Sigh. If by "always" you understand "as long as we are in this life, on some occasions", then yes, you do hear that. But someone might misapprehend your representation of our position as "on every occasion".
 
> Debbie wrote:
>> The claim is that we will not do all the
>> loving that we ought.
>
> Hmmm.  This statement can be taken different ways.  In one way, I would
> agree with you, but in another way, I would not.  What are you trying to
> say?
I am saying that I (and you) will fail to love, will act out of something other than unadulterated love, numerous times between now and death.
>
> Debbie wrote:
>> (This is a similar mistake to the one you made with
>> Lance's statement about interpretation, suggesting he
>> was making the claim that all interpretation was error.)
>
> I think you misunderstood me.  I understand Lance's position to be that all
> of us have error in how we practice interpreting the Bible. Did I get that
> wrong?
 
What you said was, "[The statement that all teaching is interpretation] is not the same as saying that all interpretation is error." And I am saying, of course it isn't, nobody was claiming that it was the same. Nobody has claimed that all interpretation is error, but rather that any of it might be. The practical upshot of this is not that we should have no confidence at all as interpreters, but that we should stop short of considering our interpretation as oracular, on the same level with Scripture itself. There has to be the possibility of changing one's mind.

> ...if Christine and I both tried to draw a picture of an object,
> Lance would look at each picture and say that each picture had it wrong in
> this way or that way.  I look at both pictures and point out how they both
> are interpreting the same object, but differently for different reasons.

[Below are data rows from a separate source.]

[DFT-r2SCAN] Ba2Pt4Ge3Bi in P-4m2: real part ε_1 of the complex permittivity for 633 nm light = -3.1, ε_2 at 633 nm = 21
[DFT-r2SCAN] YPd7Ga2 in I4/mmm: main component V_zz of the EFG tensor at Y = -1.21 ×10²¹ V/m², asymmetry parameter η of the Y EFG tensor = 0.00, main component V_zz of the EFG tensor at Ga = -0.70 ×10²¹ V/m², asymmetry parameter η of the Ga EFG tensor = 0.00, modulus of the gallium nuclear quadrupole coupling e²Qq/h = 2.91 MHz, frequency of the uppermost Ga NQR line = 1.45 MHz
[DFT-r2SCAN] Sr2Cu2Si in C2/c: single-crystal elastic constant C11 = 59.3 GPa, single-crystal elastic constant C12 = 20.5 GPa, single-crystal elastic constant C13 = 37.9 GPa, single-crystal elastic constant C22 = 78.9 GPa, single-crystal elastic constant C23 = 32.8 GPa, single-crystal elastic constant C33 = 84.3 GPa
[DFT-r2SCAN] hexagonal GdSi2: spectral extent of optical hyperbolicity = 0.00 eV, mean interband ε″ (800–2500 nm) = 60
[r2SCAN+rVV10 shifted to the HSE06 gap] CsCuNpTe3 in Cmcm: refractive index n along [100] at λ = 589 nm = 3.07, refractive index for 589 nm light polarised parallel to the b-axis = 2.63, real part of the refractive index for E ∥ c at 589 nm = 3.13
[r2SCAN+rVV10] C9H14Cl2OTi in P21: convex hull distance ΔE_hull = 184 meV per atom, cohesive energy (E_coh) = 4.51 eV per atom, density = 1.61 g/cm^3
[DFT-r2SCAN] La4MgAg in P4/mmm: average Bader charge of La = 0.52 e, average Bader charge of Mg = -0.65 e, average Bader charge of Ag = -1.43 e
[DFT-r2SCAN] LaPt3Au2 in P6/mmm: La 5d PDOS per atom integrated over occupied states = 1.9, occupied La 5d band center relative to the Fermi level = -3.68 eV, La 4f PDOS per atom integrated over occupied states = 0.2, occupied La 4f band center relative to the Fermi level = -2.61 eV, Pt 5d PDOS per atom integrated over occupied states = 9.1, occupied Pt 5d band center relative to the Fermi level = -3.03 eV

Compound	Space group	Theory	Density of states N(E) averaged over approximately EF ± 0.4 eV [states/eV per atom]
CoCdSb₂S₂	Pm, #6	rev-vdW-DF2	0.329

Experimentally, Fe2B (I4/mcm) at ambient pressure has a volume of 9.24 Å³/atom (diffraction).
Task: estimate the r2SCAN meta-GGA result for tetragonal Fe2B [I4/mcm] (at 4 GPa).
Answer: volume 9.0 Å³/atom

Task: estimate the PET-OMat-S (machine-learned potential) result for Hg₂Cd₂SeTe₃ [Amm2].
Answer: volume 35.1 Å³/atom

Q: What does PET-OMat-S (machine-learned potential) give for In₂Au₄SbBi [Fmmm]?
A: The volume is 24.5 Å³/atom.

Task: estimate the vdW-DF3-opt1 result for tantalum titanium molybdenum phosphide (Ta₂TiMoP₄) [P3m1].
Answer: volume 15.2 Å³/atom

Task: estimate the r2SCAN+D3(BJ) result for CSe [Pnma] (pressure: 1.5 GPa).
Answer: volume 22.7 Å³/atom

Experimentally, Al2Cu (I4/mcm) has a volume of 14.96 Å³/atom (diffraction).
Task: estimate the vdW-DF-C09 result for theta-Al₂Cu [I4/mcm].
Answer: volume 14.8 Å³/atom

Q: What does DFT (PBEsol) give for Mg₇S₂Se₃Te₂ [R3m] ((0001)-plane biaxial strain: -1%)?
A: The volume is 26.6 Å³/atom.

Q: What does DFT-LDA give for MgZn₄SSe₄ [R3m]?
A: The volume is 21.9 Å³/atom.

Task: estimate the HSE06 hybrid DFT result for Ti₂BC [Amm2].
Answer: volume 9.7 Å³/atom

As measured, ZnS (P63mc) has a volume of 19.81 Å³/atom (diffraction).
Q: What does PET-OMAD-S+D3(BJ) (machine-learned potential) give for zinc sulfide (ZnS) [P6₂22]?
A: The volume is 16.8 Å³/atom.

Q: What does HSE03 give for intermetallic Cu₂Au₂Ag [C2/c] ((001)-plane biaxial strain: -0.75%)?
A: The volume is 15.4 Å³/atom.

Task: estimate the DFT (PBEsol) result for ordered Mg₀.₇₅Cd₀.₂₅Se [P4̄m2].
Answer: volume 26.6 Å³/atom

Task: estimate the r2SCAN meta-GGA result for barium gold aluminum oxide (Ba₂AuAlO₄) [P4/mmm].
Answer: volume 15.6 Å³/atom

Task: estimate the r2SCAN meta-GGA result for Sn7Ge [Cm] (at 4 GPa).
Answer: volume 31.3 Å³/atom

Q: What does DFT (PBEsol) give for HfZrGa [P63/mmc]?
A: The volume is 19.0 Å³/atom.

In experiments on SrSiN2 (P21/c), the volume is 13.81 Å³/atom (diffraction).
Q: What does MACE-MPA-0 (machine-learned potential) give for SrSiN₂ [Cmce]?
A: The volume is 14.1 Å³/atom.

Simulation summary

At the PBE+D3(BJ) level, the neutral S self-interstitial in trigonal W$_2$Mo$_2$SSe$_7$ in P3m1, #156 (36-atom cell, from the pure elements) shows a defect formation energy of 1.53 eV.
According to mBJ, a neutral Sr vacancy (7-fold site) in Sr2SnS4 in Ama2 (28-atom cell) has a calculated largest energy gap near the Fermi level of 2.307 eV and a calculated HOMO-LUMO energy gap ΔE$_{HL}$ of 2.307 eV.
According to PBEsol, an ultrathin sheet of HfZrSn$_2$Se$_8$ (remark: doubtful) has a work function Φ of 5.81 eV.
According to r2SCAN, Li substituting for Mg in MgCuSn in F-43m (1 in 8) has a substitutional energy of 0.17 eV.
At the PBE+D3(BJ) level, a neutral Ta vacancy (site 2 of 2) in orthorhombic Ta$_2$WMoSe$_8$ in Pmm2, #25 (24-atom cell) (remark: doubtful: the average over energy may be far from the value at the Fermi level itself, and can even change the other way) shows an electronic density of states near the Fermi level (within about 0.4 eV) of 0.569 states/eV per atom.
According to EAM (force field), the (010) surface of CoCuAl2 in Cmmm (5.6 Å film) has a surface energy γ of 1.27 J m⁻².
According to PBE, the (1 0 0) facet of orthorhombic PtSi (11.3 Å film) has a surface energy γ of 1.44 J m⁻².
At the r2SCAN level, Cd incorporated on the In sublattice in trigonal InAl$_2$P$_2$As in P3m1, #156 (25% Cd) shows a cell length a of 3.974 Å, a c-axis length of 9.992 Å, an average bond length at the dopant site (4 nearest neighbors) of 2.567 Å and a relative change in volume per atom of -0.641 %.
At the PBEsol level, the (0 0 1) facet of α-ZnP$_2$ in P4$_3$2$_1$2, #96 (4.6 Å film) shows a surface energy γ of 0.61 J m⁻².
According to HSE06@PBE, tetragonal Cd$_2$TeSe in P$\bar{4}$m2, #115 has a calculated largest energy gap near the Fermi level of 1.213 eV and a calculated HOMO-LUMO energy gap ΔE$_{HL}$ of 1.213 eV.
At the PET-OMat-S (machine-learned potential) level, the (0 0 1) facet of orthorhombic CaBi$_2$ in Cmcm, #63 (11.3 Å film) shows a surface energy γ of 0.47 J m⁻².
According to LDA, the (111) surface of vacancy-ordered double perovskite Rb2TiCl6 in Fm-3m (11.4 Å film) has an ionization potential (IP) of 6.85 eV.
At the PBEsol level, the (010) surface of Hg3ZnSe2Te2 in Cm (6.6 Å film) shows an electron affinity (EA) of 4.25 eV.
At the PET-OMat-S (machine-learned potential) level, the (010) surface of InGaAlAs3 in Imm2 (8.2 Å film) shows a surface energy γ of 0.55 J m⁻².
According to r2SCAN, a neutral O vacancy (site 4 of 4) in monoclinic Cd$_2$MoWO$_8$ in P2, #3 (24-atom cell, from the pure elements) has a defect formation energy of 4.88 eV.
According to PBE0@PBE, monoclinic Al$_3$GaP$_4$ in Cm, #8 has a calculated smallest direct gap of 3.148 eV.
At the PET-OMat-S (machine-learned potential) level, a neutral N vacancy (next to 3 Ga and 1 In) in tetragonal InGa$_4$N$_5$ in I$\bar{4}$, #82 (30-atom cell, from the pure elements) shows a defect formation energy of 2.15 eV.
At the vdW-DF-C09 level, hcp Li in P6$_3$/mmc, #194 shows a c-axis resistivity–mean free path product of 9.737 10⁻¹⁶ Ω m².
According to WC, cubic Ca$_6$AsNSb$_2$ in Fm$\bar{3}$m, #225 has a cell volume per atom of 26.5 Å³/atom.
According to PBEsol, Heusler TiRu2Al in Fm-3m has an electronic density of states near the Fermi level (within about 0.2 eV) of 0.878 states/eV per atom and a Fermi-surface average of v$_F$ of 3.384 10⁵ m/s.
According to PBE, Ge has a bulk modulus K of 59 GPa. As measured, Ge (Fd-3m) has a bulk modulus of 77.2 GPa (isothermal).
At the LDA level, the (101) surface of FeMn in P4/mmm (7.9 Å film) (remark: doubtful) shows an electronic density of states near the Fermi level (within about 0.2 eV) of 1.406 states/eV per atom.
According to PBEsol, a neutral Nb vacancy in hexagonal ZrNbN$_2$ in P$\bar{6}$m2, #187 (36-atom cell, from the pure elements) has a defect formation energy of 3.68 eV.
At the PBEsol level, triclinic K$_2$AgAuO$_4$ in P$\bar{1}$, #2 (remark: doubtful) shows a ΔH$_f$ of -0.74 eV atom⁻¹.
[r2SCAN with half a core hole] amorphous In2O3, O atom (of a hydroxyl; neighbours In at 2.27 Å (which has 6 O), In at 2.33 Å (6 O); H at 0.978 Å; 0.98 Å from the defect) at interstitial H (charge +1; as a hydroxyl; nearest metals In at 2.6 Å, In at 2.8 Å, In at 2.9 Å, In at 3.2 Å and In at 3.3 Å), 1 eV broadening, energy scale calibrated to ZnO's measured peak (remark: such values missed their lab check; a learned potential made the glass): onset of the O K-edge absorption (where the cross-section reaches 0.25 Mb) = 532.91 eV, centroid of the O K-edge absorption (over 528 to 548 eV) = 539.02 eV, peak energy of the O K-edge absorption (1st of 2 peaks) = 536.4 eV, peak energy of the O K-edge absorption (2nd of 2 peaks) = 539.2 eV
[RPBE//r2SCAN+rVV10] a-Al2O3 with 7.2 F atoms/nm², etch step *AlF2 + *O + HF(g) + H2O(g) → *AlF2-F + *O-H + H2O(g) (HF splitting its H-F bond over AlF2 and O, with H2O as the proton's relay), Al site with initial bonds d(Al–F) = 1.65 and 1.72 Å, d(Al–O) = 1.79 and 1.82 Å, A_cell = 1.11 nm² (remark: not checked against measurements; a better way to the gas may need less; a higher saddle may lie on the way; one patch of a glass that a learned potential made; one site of one small amorphous model; other bonds change too; the barrier may be largely the molecule's release from another site; the saddle covers only a later part of the step; the surface is metastable, as it has a lower form): overall barrier (largest rise from any state to a later one, desorption included) = 1.02 eV
[transition-state theory on r2SCAN+rVV10] clean W(110), tetrakis(dimethylamido)molybdenum adsorbed on a full inhibitor layer of bis(dimethylamino)dimethylsilane (bound by SiMe2(NMe2)2 → SiC4H12N* + C2H6N*; 1.3 per nm²), less one molecule per cell,, A = 1.48 nm² per cell (remark: not checked against measurements; the inhibitors move aside, over an unknown barrier; with estimated vibrations): Arrhenius activation energy of molecular desorption (250 °C) = 3.28 eV, log10 of the prefactor of molecular desorption in s⁻¹ (250 °C) = 23.1, log10 of the rate constant of molecular desorption in s⁻¹ (150 °C) = -16.0, log10 of the rate constant of molecular desorption in s⁻¹ (250 °C) = -8.5, log10 of the rate constant of molecular desorption in s⁻¹ (350 °C) = -3.4
[DD-RSH-CAM] 2H-WS2, W-site B (B_W) (remark: this method missed its lab check on levels): zero phonon line (electron capture at charge 0) = 1.23 eV, relaxation energy (electron capture at charge 0) = 0.05 eV, emission peak if radiative (electron capture at charge 0) = 1.18 eV, emission width at 300 K (electron capture at charge 0) = 0.12 eV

Computed values

Crystal, Space group, Case, measured, Theory, Remark, ΔEf [eV per atom]
Bi4Sb4S6Te3Se3, Pm, -, -, PBE+D3, -, -0.25
Au3AgIn, P3m1, -, -, PBE+D4, doubtful: it includes the strain energy of another functional's geometry, -0.01
GaAlSiO5, Pc, -, -, r²SCAN, -, -2.81
Hf2N2O, I4/mmm, -, -, PW91, doubtful: it includes the strain energy of another functional's geometry, -2.32
HgZnSeSO8, Pm, -, -, PBE+D3(BJ), doubtful: it includes the strain energy of another functional's geometry, -0.99
Nb2CN, "C2/m, No. 12", -, -, PET-OMat-S (machine-learned potential), -, -0.76
Mo2SSe3, P2/m, "sheet, 1 layer", -, PET-OMat-S+D3(BJ) (machine-learned potential), -, -0.66
IrSi (iridium silicide), "P2_13, No. 198", -, "IrSi (Pnma): formation enthalpy -127.6 kJ/mol, or -0.6612 eV/atom (powder, high-temperature mixing calorimetry)", GGA-PBE, doubtful: it includes the strain energy of another functional's geometry, -0.55
Ti-Cu-Al compound Ti2CuAl, "Pmmm, No. 47", -, -, GGA-PBEsol, doubtful: it includes the strain energy of another functional's geometry, -0.23
Pt2SSe3, P2/m, -, -, LDA, -, -0.37
alpha-Si3N4, P31c, -, "formation enthalpy -828.7 kJ/mol, or -1.227 eV/atom (powder, 298.15 K, fluorine combustion calorimetry)", r²SCAN, doubtful: it includes the strain energy of another functional's geometry, -1.28
Ga4Ta3NbO16 (gallium tantalum niobium oxide), "I-42m, No. 121", -, -, GGA-PBEsol, -, -2.41
ordered W0.5Mo0.5Te2, "C2/m, No. 12", "freestanding sheet, 1 layer", -, PBE+D3(BJ), -, -0.03
YAlSc4In2N8, C2/m, -, -, LDA, -, -1.78
Sr-Ca-La compound Sr3Ca4La, "Im-3m, No. 229", -, -, GGA-PBE, -, 0.03
PbAg2SiS4, "Aem2, No. 39", -, -, MACE-MPA-0 (machine-learned potential), -, -0.30
PtTiSSe3, "C2/m, No. 12", -, -, LAK, doubtful: it includes the strain energy of another functional's geometry, -0.79
Ba4Zn2BiSb3 (barium zinc bismuth antimonide), "Cm, No. 8", -, -, PET-OMAD-S (machine-learned potential), -, -0.84
In6Te3Se2S, "P3m1, No. 156", -, -, PBE+D3, doubtful: it includes the strain energy of another functional's geometry, -0.42
TiW2SnS8 (titanium tungsten tin sulfide), "C2/m, No. 12", -, -, r²SCAN, -, -0.76
PbGeSi, Cm, -, -, LDA, -, 0.28
Ni-Bi compound Ni3Bi4, "C2/m, No. 12", -, -, MACE-MPA-0 (machine-learned potential), -, 0.01
ordered Ta0.5Nb0.5P, "Imm2, No. 44", -, -, optB88-vdW, -, -0.95
WZ InP, -, -, "InP (F-43m): formation enthalpy -75 kJ/mol, or -0.39 eV/atom (298 K, thermochemical tables)", PET-OMAD-S (machine-learned potential), -, -0.20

>>From my perspective, neither picture is wrong or faulty. They just differ
because of the varying talents, abilities, and perspectives of the painters. 
 
But David, that is not what you say in practice. You actually call the other person's picture a "doctrine of demons". You seem to me to speak out of both sides of your mouth on this. Your subscription to diversity, it turns out, is strictly an abstract ideal; I haven't seen it in practice where a person's picture differs noticeably from yours. Meanwhile, since Lance doesn't claim to have superior access to the object, I think maybe what he would say is more like, "Careful now; let's keep in mind they're both only pictures". But I agree with something I think you have been suggesting at other times, though, which is that the perspective problem is not so much with perspective on the object (we don't have "perspective" on the object, in this analogy, since it is invisible) as with "perspective" on the pictures. Sometimes, I am looking at yours upside down through a green lens, and you have cut mine up into little squares and rearranged the squares. --Or at least the part about you is true! :-)
 
For me, error would be when somone draws the picture of
> something else entirely, or puts such a half hearted effort into it that the
> picture in no way resembles what it is meant to resemble.
 
Ahem--not to mention any names. But of course, some people when looking at a picture arrive at this judgment much more quickly than others. I think--and I could be wrong--that what Lance has been trying to establish, on various occasions, is whether any two people on TT even agree on when to draw this conclusion. [BTW Lance: is this whole discussion not reminiscent of Carver's Cathedral?]